The final results on definite programs are illustrated in Table 2. We can see in the results, Dense matrix method is the slowest method and being unable to run with very large programs. Overall, Sparse matrix method is very efficient which is $10\sim 15$ faster than Clasp. We should mention that all the codes are executed on single-threaded CPU without using GPU boost or any other parallel computing techniques.

The benchmark on denser matrix are presented in Table 3. As can be seen in the results, denser matrices require more computation for Sparse matrix method while it does not affect the same scale on other competitors. Despite of that fact, Sparse matrix method still holds the first place in this benchmark. In terms of analyzing the sparseness level of logic programs, we hardly find a program in which the sparsity is less than 0.97. This observation strongly encourages the use of sparse representation for logic programs.

We next show the comparison for computing transitive closure. We assume that a dataset contains $edges$ (tuples of $nodes$), then first perform grounding two rules of defining $path$. The obtained results are demonstrated in Table 4. In this non-randomized problem, we can see that the matrix representations are very sprase. Therefore, it is no doubt that Sparse matrix method outperforms Dense matrix method. Accordingly, we only highlight the efficiency of sparse representation and omit the dense matrix approach. Surpringly, Sparse matrix method surpasses Clasp once again in this experiment by a large margin.

As can be witnessed in the results, Dense matrix method is the slowest, even slower than $T_{\_}p$-operator, in terms of computation time due to wasting of computation on a huge amount of zero elements. This could be explained by the high level of sparsity of logic programs provided in Table 2, Table 3 and Table 4. Moreover, large dense matrices consume a huge amount of memory therefore the method is unable to run with large scale matrix size. Overall, sparse matrix method is effective in computing the fixpoint of definite programs. On the other hand, the performance would be improved if we use GPU accelerated code and exploit parallel computing power. The results indicates a potential for logical inference using an algebraic method.

In our current method, the number of columns in the initial matrix (Definition 8) grows exponentially by the number of negations, we limit the number of negations in this benchmark by $8$ as specified in the experiment setup.

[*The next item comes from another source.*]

First-principles data

hydroxylated α-cristobalite SiO2(101) with 4.9 single silanols per nm², reaction Mg-O-H* + HfCl4 → Mg-O-HfCl3* + HCl (next cycle's ligand exchange; following O-H* + MgCp2 → O-Mg(C5H5)* + CpH and then O-Mg(C5H5)* + H2O → O-Mg(OH)* + CpH; the grafted Mg is bonded to two O and one OH of the surface), slab model with a 1.63 nm² lateral cell by r²SCAN+rVV10 (remark: this method missed its lab check on barriers; other bonds change too; the reference surface relaxed to a lower form) → activation barrier (from the adsorbed state) 1.91 eV, transition-state energy (relative to the separated reactants) -0.34 eV, reverse barrier (from the adsorbed products) 0.27 eV, overall barrier (largest rise from any state to a later one, desorption included) 2.15 eV
clean 2×1-reconstructed Si(001), reaction In(CH3)3(g) → In(CH3)2* + CH3* (dissociative adsorption; the two halves go to the two atoms of one dimer) at whichever two nearby dimer atoms give the lowest path (bare Si and bare Si), simulation box cross-sectional area: 2.36 nm2 by r²SCAN+rVV10 (remark: this method missed its lab check on barriers; no saddle was found; the barrier from the intact adsorbed state is unknown) → activation barrier (from the start of the path) 0.00 eV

First, we perform benchmarks on normal programs which has $0.99$ sparsity level. Table 5 illustrates the execution time in detail. As can be witnessed in the results, Sparse matrix method is still faster than Clasp but with a smaller scale it did in definite programs. It is needed to mention that the initial matrix size is remarkably larger due to the limitation of representation. We have to initialize all possible combinations of an atom which appeared with its negation form in the program. There is no doubt that with a larger number of negations, the space complexity of linear algebraic method is exponential. Accordingly, the performance of Sparse matrix method is only better than Clasp with a small fraction of negations.

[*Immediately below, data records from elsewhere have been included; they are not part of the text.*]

Within r2SCAN molecular dynamics, one impact of a neutral 25 eV He atom on bare (100) face of W (incident along the normal, on a line that passes 1.46 Å from W at the top and 1.59 Å from W at the top, slab at 0 K, at the moment of the greatest force on the projectile) (remark: one trajectory, not a mean) is found to have a net force on the projectile of 69.8 eV/Å, an internuclear distance between the projectile and the closest W atom of 1.07 Å, a height of the topmost host atom minus that of the projectile of 3.88 Å and an E<sub>kin</sub> of the projectile of 0.75 eV.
DFT results

* InGaZnO4 in the amorphous state, In atom (bonded to 6 O; 3.96 Å from the defect) at an O vacancy holding two H (charge +2; as one H on metal and a hydroxyl; the missing O was bonded to 1 In, 1 Ga and 1 Zn; nearest metals Zn at 1.9 Å, Ga at 2.0 Å, In at 2.5 Å, Ga at 2.7 Å and Ga at 3.1 Å): HSE06 on r2SCAN geometries (remark: such values missed their lab check, which had only other elements; a learned potential made the glass) C_Q(¹¹⁵In) -103 MHz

{"formula": "Nb5Ge3", "sg": "I4/mcm", "xc": "r2SCAN meta-GGA", "shear modulus G [GPa]": 102, "Young modulus [GPa]": 260}
{"formula": "Cu8MgO16Y3", "sg": "P1, #1", "xc": "r2SCAN+U", "shear modulus G [GPa]": 69, "Young modulus [GPa]": 180}
{"formula": "Ta10Co10AlGe9", "sg": "P-4", "xc": "r2SCAN meta-GGA", "shear modulus G [GPa]": 105, "Young modulus [GPa]": 268}
{"formula": "Rb2Sn2O3", "sg": "R-3m", "xc": "r2SCAN meta-GGA", "shear modulus G [GPa]": 23, "Young modulus [GPa]": 54}
{"formula": "Al6Ca3LiO12", "sg": "P63mc, #186", "xc": "r2SCAN meta-GGA", "shear modulus G [GPa]": 25, "Young modulus [GPa]": 65}
{"formula": "As2Ga3GeSb", "sg": "Pmn21, #31", "xc": "r2SCAN+rVV10", "shear modulus G [GPa]": 44, "Young modulus [GPa]": 108}
{"formula": "AlGeO6SiTl", "sg": "I41/a, #88", "xc": "r2SCAN meta-GGA", "shear modulus G [GPa]": 24, "Young modulus [GPa]": 62}
{"formula": "O5PbSr4", "sg": "I4, #79", "xc": "r2SCAN meta-GGA", "shear modulus G [GPa]": 51, "Young modulus [GPa]": 129}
DFT results

RPBE-D3//r2SCAN+rVV10 predicts that H2O2 on OH/H-terminated Si(100)-(2×1), one of each per dimer, with the OH groups all on one side of the dimer row (coverage 0.85 per nm², reacted: split into 2 × OH (on Si), 1 O-O bond opened) (remark: not checked against measurements; other products may be lower) has a ΔE_ads, reactive, from the gas phase (exothermic < 0) of -5.43 eV.
RPBE-D3//r2SCAN+rVV10 predicts that atomic N adsorbed on α-quartz SiO2(0001) with 9.7 geminal silanols per nm² (coverage 0.70 per nm², reacted: NOH (with OH from the surface, on Si)) (remark: the same calculation in r2SCAN+rVV10 missed its lab check; other products may be lower) has a ΔE_ads, reactive, from the gas phase (exothermic < 0) of -1.16 eV.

In the next experiments, we compare different methods on denser matrix. Table 6 presents the data for this benchmark. Once again, with a limited number of negations, Sparse matrix method holds the winner position.

Noticeably, execution time on normal programs is generally greater than that on definite programs. This is obvious because we have a larger size of initial matrices as well as the need of extra computation on transforming and finding the least models as described in Algorithm 2. Then the weakness of the linear algebraic method is that we have to deal with all combinations of truth assignments in order to compute the stable model. Accordingly, the column size of the initial matrix exponentially increases by the number of negations. Thus, in the benchmark on randomized programs, we limit the number of negations for all benchmarks so that the matrix can fit in memory. This limitation will become clearer in real problems which have many negations. This is a major problem that we are investigating to do further research.